Task goal: Word for word, restate all of the data shown below.

Given material:
Simulation summary

Q: What does DFT-r2SCAN give for La2Mg3Co2Al (Cm)?
A: The mean atomic volume is 21.2 A^3/atom.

Response for this exercise:
Simulation summary

Q: What does DFT-r2SCAN give for La2Mg3Co2Al (Cm)?
A: The mean atomic volume is 21.2 A^3/atom.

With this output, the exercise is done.